Regression model only gives a single output

I’m having trouble getting my network to learn - it always seems to predict the same result regardless of input.

The goal of the network is to interpret 4D data and return a 2D array. The data is a simulation of a particular setup for laser-speckle imaging. It was simulated for a number of different starting positions, and 3 simulated experimental settings (in brief). This results in data with a [5, 6, 21, 22] shape. Simulations are done on 2D [21, 21] arrays, resulting in unique simulation data based on the 2D array given as input. This is the same object the network should predict.

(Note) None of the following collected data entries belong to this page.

Simulation summary

Formula	Space group	Theory	Result
monoclinic Zr$_3$MoN$_6$	P2$_1$	r2SCAN meta-GGA	calculated minimum direct energy gap 1.52 eV
tetragonal La$_2$AlWN$_5$	P4$_2$/mbc	r2SCAN meta-GGA	formation energy per atom -1.3 eV/atom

First-principles data

At the DFT-r2SCAN level, interstitial H at the coincidence interface of B20 CoSi(001) with N-terminated TiN(111) (one solute atom per 1.15 nm², matched at 6:15 surface cells, rotated by 0°, TiN strained by 1.5% and -2.4%) (remark: not checked against measurements; an idealized interface, with no sites tried inside the TiN; may not be fully relaxed; the host has moments that may be an artifact; the interface was relaxed in a higher electronic state) shows a free-surface segregation energy from an interstitial site in bulk CoSi (negative if bound) (solute on the TiN fracture surface) of -2.24 eV.
According to DFT-r2SCAN, interstitial C at the coincidence interface of B20 CoSi(001) with bcc Ta(110) (one solute atom per 1.15 nm², matched at 6:15 surface cells, rotated by 1°, Ta strained by 2.7% and -3.2%) (remark: not checked against measurements; an idealized interface, with no sites tried inside the Ta; the host has moments that may be an artifact; the interface was relaxed in a higher electronic state; the conductor would break within itself first) has a free-surface segregation energy from an interstitial site in bulk CoSi (negative if bound) (solute on the Ta fracture surface) of -5.96 eV.
According to DFT-r2SCAN, interstitial H at the coincidence interface of B20 CoSi(001) with O-terminated α-quartz SiO2(0001) (one solute atom per 1.54 nm², matched at 8:7 surface cells, rotated by 0°, SiO2 strained by 2.9% and 1.8%) (remark: not checked against measurements; an idealized interface, with no sites tried inside the SiO2; the partner has distorted; the host has moments that may be an artifact; the interface was relaxed in a higher electronic state; the conductor would break within itself first; the fracture surfaces are metastable; the bare oxygen-rich face may have a lower form) has a free-surface segregation energy from an interstitial site in bulk CoSi (negative if bound) (solute on the CoSi fracture surface) of -1.30 eV.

AlOBr (Pmmn) by QSGW => minimum vertical gap E_g,dir in qsGW 8.09 eV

Calculated properties

- purple plague (AuAl2) (No. 225): HSE computed VBM–CBM gap 0.00 eV [lab value: band gap 0 eV (a metal, no gap)]
- Ba2NiPtO6 (P3m1): WC computed VBM–CBM gap 0.82 eV
- CaC2 (I4/mmm): GW (G0W0@PBE) computed VBM–CBM gap 2.99 eV
- monoclinic Cu2SiS3 (No. 9), with the lattice vectors of Cu2SiSe3: HSE computed VBM–CBM gap 2.50 eV [lab value: unstrained Cu2SiS3 (phase not stated): band gap 2.56 eV]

Calculated properties

## Cs2CeCl6 (space group Fm-3m)
PET-OMat-S+D3(BJ) (machine-learned potential) results
atomic volume: 33.6 Å3/atom
expt.: Cs2CeCl6 (P-3m1): volume = 32.48 Å³/atom (diffraction)

## Ti2PtNiCu2Al2 (space group P-4m2)
HSE06 results
atomic volume: 13.6 Å3/atom

## α-PbO2-type GeO2 (space group Pbcn), -3% equibiaxial strain in (010)
r²SCAN results
atomic volume: 8.9 Å3/atom
expt.: unstrained GeO2 (P42/mnm): volume = 9.26 Å³/atom (diffraction)

## Nb4Mn4Ni4Zn3Ga (space group P-43m)
MACE-MPA-0 (machine-learned potential) results
atomic volume: 13.8 Å3/atom

## Y4HfSi3O14 (space group R-3m)
r²SCAN results
atomic volume: 10.8 Å3/atom

## AgCd2GaSe4 (space group Cm)
PET-OMAD-S (machine-learned potential) results
atomic volume: 26.3 Å3/atom

## VNiSi3 (space group Cmmm)
r²SCAN results
atomic volume: 14.2 Å3/atom

## Sc2MnNi3 (space group Cmmm), uniaxially strained by +0.8% along [001]
MACE-MPA-0 (machine-learned potential) results
atomic volume: 14.5 Å3/atom

## Ag2Hg2TiS4 (space group I-42m)
LDA results
atomic volume: 20.6 Å3/atom

## Ruddlesden-Popper Ba2ZrO4, uniaxially strained by +3% along [001]
PET-MAD-S 1.6 (machine-learned potential) results
atomic volume: 17.2 Å3/atom
expt.: unstrained Ba2ZrO4 (I4/mmm): volume = 17.16 Å³/atom (diffraction)

## Cd3Pb3Se2Te4 (space group Cm)
HSE06 results
atomic volume: 34.5 Å3/atom

## MgIn2Se4 (space group R-3m)
MACE-MPA-0+D3(BJ) (machine-learned potential) results
atomic volume: 27.3 Å3/atom

## BeHgGeSe4 (space group I-4)
r²SCAN results
atomic volume: 24.3 Å3/atom

## SiGe4 (space group R-3m), -1% biaxial strain in the (11-20) plane
MACE-MPA-0 (machine-learned potential) results
atomic volume: 22.4 Å3/atom

## SrLiAs (space group P63/mmc)
PBEsol results
atomic volume: 23.1 Å3/atom
expt.: SrLiAs (Pnma): volume = 23.13 Å³/atom (295 K, diffraction)

## W6NiGa (space group Pm-3), +2.4% biaxial strain in the (110) plane
PBEsol results
atomic volume: 15.3 Å3/atom

## LaPd2Al2 (space group P4/nmm)
PET-OMAD-S (machine-learned potential) results
atomic volume: 19.2 Å3/atom

## Pt3Ni4 (space group C2/m)
r²SCAN results
atomic volume: 12.8 Å3/atom

## Pd2AuTe6 (space group P-31m), P-31m order with 33% unlike pairs
r²SCAN results
atomic volume: 25.3 Å3/atom

## Sm2Cu2In (space group Cmmm)
PBEsol results
atomic volume: 22.2 Å3/atom

## YHf2Al4 (space group I4/mmm), -1.6% equibiaxial strain in (001)
MACE-MPA-0 (machine-learned potential) results
atomic volume: 19.4 Å3/atom

## Zn2In2S5 (space group R3m)
HSE06+D3 results
atomic volume: 21.8 Å3/atom
expt.: volume = 22.00 Å³/atom (diffraction)

## MgLa2Li3Al4 (space group P-4m2)
r²SCAN results
atomic volume: 22.5 Å3/atom

## Ir3Se2Te4 (space group C2/m), uniaxially strained by -1.5% along [100]
PET-OMat-S (machine-learned potential) results
atomic volume: 22.9 Å3/atom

DFT results

Crystal & Symmetry & System & Theory & Remark & Result \\
\hline
LiH$_3$O$_2$ & C2/m & -0.75% biaxial strain in the (001) plane & PET-OMat-S+D3(BJ) (machine-learned potential) & - & strain energy 0.137 meV/atom; mean in-plane normal stress in the tension-positive convention -0.404 GPa \\
CdHf$_3$C & Cmcm & - & DFT-PBEsol & - & lowest optical phonon frequency at Γ (imaginary shown as negative) 79.18 1/cm \\
Ag$_3$Ni$_2$Y$_3$ & P$\bar{6}$2m & +2% biaxial strain in the (0001) plane & MS1 & doubtful: the average over energy may be far from the value at the Fermi level itself, and can even change the other way & mean density of states in a window of roughly ±0.2 eV centred on E$_F$ 0.724 states/eV per atom \\
CdPbSTe & R3m & at 0.5 GPa & PET-MAD-S 1.6 (machine-learned potential) & - & volume per atom 27.1 A^3/atom \\
AlRu$_5$Ti$_4$ & P4/mmm & - & SCAN & doubtful: it includes the strain energy of another functional's geometry & formation energy -0.92 eV/atom \\
GeSn$_8$C & R3m & at 1 GPa & DFT (r2SCAN) & - & a-axis lattice constant 4.347 angstrom; c lattice constant 54.21 angstrom; crystallographic density D$_x$ 5.808 g/cm3; mean nearest-neighbour (NN) spacing 2.587 angstrom; distance from carbon to the closest atom in its first coordination shell 2.186 angstrom; longest center-to-vertex distance in the C coordination polyhedron 2.186 angstrom \\
Pd$_5$Lu$_2$B$_4$ & Fmmm & - & DFT (r2SCAN) & - & mean density of states in a window of roughly ±0.4 eV centred on E$_F$ 0.470 states/eV per atom \\
InAg$_2$LaO$_2$Se$_2$ & P4mm & - & PBE0 & - & calculated lowest direct band-gap energy E$_{dir}$ 0.750 eV \\
Zn$_2$Hg$_3$S$_5$ & R3m & -1% biaxial strain in the (11-20) plane & hybrid DFT (HSE06) & - & c lattice constant 49.54 angstrom; crystallographic density D$_x$ 6.368 g/cm3; mean nearest-neighbour (NN) spacing 2.434 angstrom; distance from sulfur to the closest atom in its first coordination shell 2.325 angstrom; longest center-to-vertex distance in the S coordination polyhedron 2.536 angstrom; strain perpendicular to the (11$\bar{2}$0) plane 0.987 % \\
Ni$_3$PdSi$_2$ & P$\bar{6}$m2 & - & DFT-PBEsol & - & volume per atom 11.6 A^3/atom \\
Ir$_2$Pd$_3$RuSi$_3$ & Cm & - & optB88-vdW & doubtful: it includes the strain energy of another functional's geometry & ΔE vs. Amm2 order 1.468 meV/atom \\
Ti$_2$ScN$_3$ & P$\bar{3}$m1 & - & PET-OMAD-S (machine-learned potential) & without LO-TO splitting & maximum zone-center phonon frequency (no LO-TO splitting) 604 1/cm \\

Calculated properties

Ag₃AuO₂ (R-3m) by a fit to the RPA's screening (on r2SCAN's bands) => range-separation parameter 1.33 Å⁻¹
Ruddlesden–Popper Ba₃Zr₂O₇ by a fit to the RPA's screening (on r2SCAN's bands) => range-separation parameter 1.39 Å⁻¹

Calculated properties

With RPBE//r2SCAN+rVV10, we obtain for the reaction GeH4(g) → GeH3* + H* (dissociative adsorption) at the two atoms of one dimer (bare Ge and bare Ge) on clean Ge(001)-2×1, strained by +1.5% in its plane (2.64 nm² cell) (remark: not checked against measurements) an adsorption energy before reaction (negative if bound) of 0.17 eV and a reaction energy relative to the separated reactants of -0.97 eV.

My approach was to use convolutional layers followed by fully connected layers. This is the same approach I used when our problem was predicting 1D arrays from 3D data (this worked nearly perfectly). I’m assuming something went wrong when upscaling a dimension, or maybe someone has an idea of what might be going wrong.

My forward function:

    def forward(self, x):
        x = F.relu(self.convs(x)) # Uses convNd function from https://github.com/pvjosue/pytorch_convNd
        x = x.view(-1, x.shape[0], x.shape[1]*x.shape[2]*x.shape[3]*x.shape[4]*x.shape[5]) #flatten
        x = self.max1d(x.permute(0,1,2)).permute(0,1,2) # pooling nn.MaxPool1d(2, 2)
        x = self.max1d(x.permute(0,1,2)).permute(0,1,2) # pooling nn.MaxPool1d(2, 2)
        x = F.relu(self.fc1(x)) # nn.Linear(self._to_linear,1024), _to_linear = torch.flatten(x).shape[0] after convs
        x = F.relu(self.fc2(x)) # nn.Linear(1024,21*21)
        x = self.fc3(x) # nn.Linear(21*21,21*21)
        x = x.view(-1,21,21)
        return x

When I use a single data point for training, the network is able to give that output consistently. However, when I scale up to 8 data points (something which should easily be doable without any generalized learning), it is uncapable of giving different results while the loss is no longer decreasing. Images below are an example of what input/output looks like.
op3

Does anyone have an idea of what might be going wrong here? If I need to give more information/code, please let me know!